New Three Sisters was firstly performed by Pappa TARAHUMARA between 2005–2009, it toured in over 150 venues and 25 countries. In 2019, Koike adapted the performance to present the current times we are living in, New Three Sisters has been performed in various venues from auditoriums, galleries to elementary schools to an audience of a wide age range.
Koike Hiroshi Bridge Project
Established in June, 2012 by Japanese theater director Koike Hiroshi. Koike was the director of former performing arts company Pappa TARAHUMARA.
KIKH Bridge Project focuses on reclaiming the body and nurturing creativity.

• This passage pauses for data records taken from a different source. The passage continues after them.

Computed values

DFT-PBEsol predicts that the Ta₁₁W(010) surface [Cmmm] (film thickness 6.9 Å) has a surface energy of 2.66 J/m².
DFT-r2SCAN predicts that ordered CuIn₀.₅Al₀.₅SSe [C2] has a lattice constant a of 7.822 Å, a lattice constant b of 11.09 Å and a lattice constant c of 5.544 Å.
PET-OMAD-S (machine-learned potential) predicts that Y incorporated on the La sublattice in La₂Pd₃AuAs₄ [C222] (1/6 substitution) (remark: doubtful: it relaxed to a cell whose proportions differ from the given one's by over 8%) has a substitution energy of 0.73 eV.
DFT-PBEsol gives CuInTe₂ [Pmn2₁] a calculated gap between filled and empty levels of 0.000 eV.
PET-OMat-S (machine-learned potential) predicts that a neutral missing In atom in Ni₆In₂N [Fm-3m] (36-atom cell, μi = μi(pure element)) has a defect formation energy of 1.64 eV.
DFT-PBEsol gives a (100)-oriented slab of Ru₃CoAl₄ (thickness ≈ 8 Å, indexed as {110} in the underlying cubic cell, Si substituted for the outermost Al) a mean distance to the nearest neighbour of 2.461 Å, a height between the outermost atoms of 6.256 Å and a distance from a replaced site to the nearest atom of the rest of the film of 2.404 Å.
DFT (LDA) predicts that a (001)-oriented slab of Mn₂Zn₅ (approximately 10 Å in thickness, {11-23}-oriented with respect to the parent hexagonal axes) (remark: not the ground state) has a net moment of 0.85 μB per atom.
optB88-vdW gives a neutral missing Ta atom (6-fold site) in Zr₂Ta₄C₅Si [Pm] (calculated in a cell of 24 atoms) a density of states within about 0.4 eV of the Fermi level of 0.304 states/eV per atom.
vdW-DF-C09 gives Mg₆ZnGa₂ [P-62m] a density of states within about 0.4 eV of the Fermi level of 0.378 states/eV per atom.
DFT-r2SCAN predicts that the neutral N interstitial in Y₆Sb₅Se [C2/m] (36-atom cell, μi = μi(pure element)) has a defect formation energy of 0.26 eV.
MS-PBEl gives Cu₃Al₅ [C2/m] a density of states within about 0.2 eV of the Fermi level of 0.321 states/eV per atom.
HISS predicts that DyNi2Si2 [I4/mmm] has a calculated band gap of 0.00 eV.
TM gives a neutral Zr interstitial in ZrGaAl2 [P4/mmm] (32-atom cell) a density of states within about 0.4 eV of the Fermi level of 0.446 states/eV per atom.
DFT-PBEsol predicts that Ca₂La₂Ru [P4/mmm] has a density of states within about 0.4 eV of the Fermi level of 0.963 states/eV per atom.
DFT-PBEsol predicts that Ru incorporated on the Sb sublattice in Cu₃SbSe₄ [I-42m] (1/4 substitution) has a density of states within about 0.4 eV of the Fermi level of 0.424 states/eV per atom.
DFT-r2SCAN predicts that Al substituting for Ga (11-fold site) in CaPd4Ga6 [P-6m2] (5.56% Al) has a lattice constant a of 7.333 Å, a lattice constant c of 4.010 Å, a mean distance from the doped site to its 11 nearest neighbours of 2.795 Å and a change in volume per atom of -0.215 %.
DFT (LDA) gives Co incorporated on the Si sublattice in B20 NiSi [P2₁3] (1/16 substitution) a density of states within about 0.4 eV of the Fermi level of 0.367 states/eV per atom.
r²SCAN+D3(BJ) predicts that KPbBr₃ [Cmcm] (remark: doubtful: the result may have an error that comes from the set-up or the analysis) has a mean electron mass of 0.54 electron masses.
SCAN+rVV10 gives the (010) surface of TiTaAl4 [Cmcm] (6.1 Å film) a density of states within about 0.2 eV of the Fermi level of 0.467 states/eV per atom.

It’s aim is to collaborate with people from all backgrounds to explore the possibilities of a more diverse and open society through the medium of performing art in any space.
Koike Hiroshi
Founder of Pappa TARAHUMARA (1982–2012). He wrote, directed and choreographed 55 productions with Pappa TARAHUMARA, leading a generation in Japanese performing arts to cross genres of drama, dance, art and music. In 2012 he launched the Hiroshi Koike Bridge Project (HKBP) with the mission of producing collaborative projects based on education, dissemination and creativity. Under HKBP, Koike has written, directed and choreographed 21 productions around Asia. Koike has created work in 10 countries and his productions have been performed in over 40 countries. He has been invited to collaborate with artists around the world. His workshops that focus on reclaiming the physical body have been presented to professional artists as actor training and to the general public for developing creativity in both Japan and overseas. He served as the Artistic Director at Tsukuba Cultural Foundation, Chairman of Asian Performing Arts Forum, Committee Member of Japan Foundation (2005–2011). He is a professor at Musashino Art University, where he is the first theater director to be appointed in the Department of Scenography, Display and Fashion Design. He is the principal and founder of Performing Arts Institute (P.A.I.), an educational institution for developing artists. He is the author of two books. A collection of essays on the intersection of art and society entitled Listen to the Voice of the Body and his theory of direction entitled Performing Arts Theory – Fūshi Kaden for the 21st Century. His first anthology of plays entitled Journey to Night and the End of the World was published in 2018.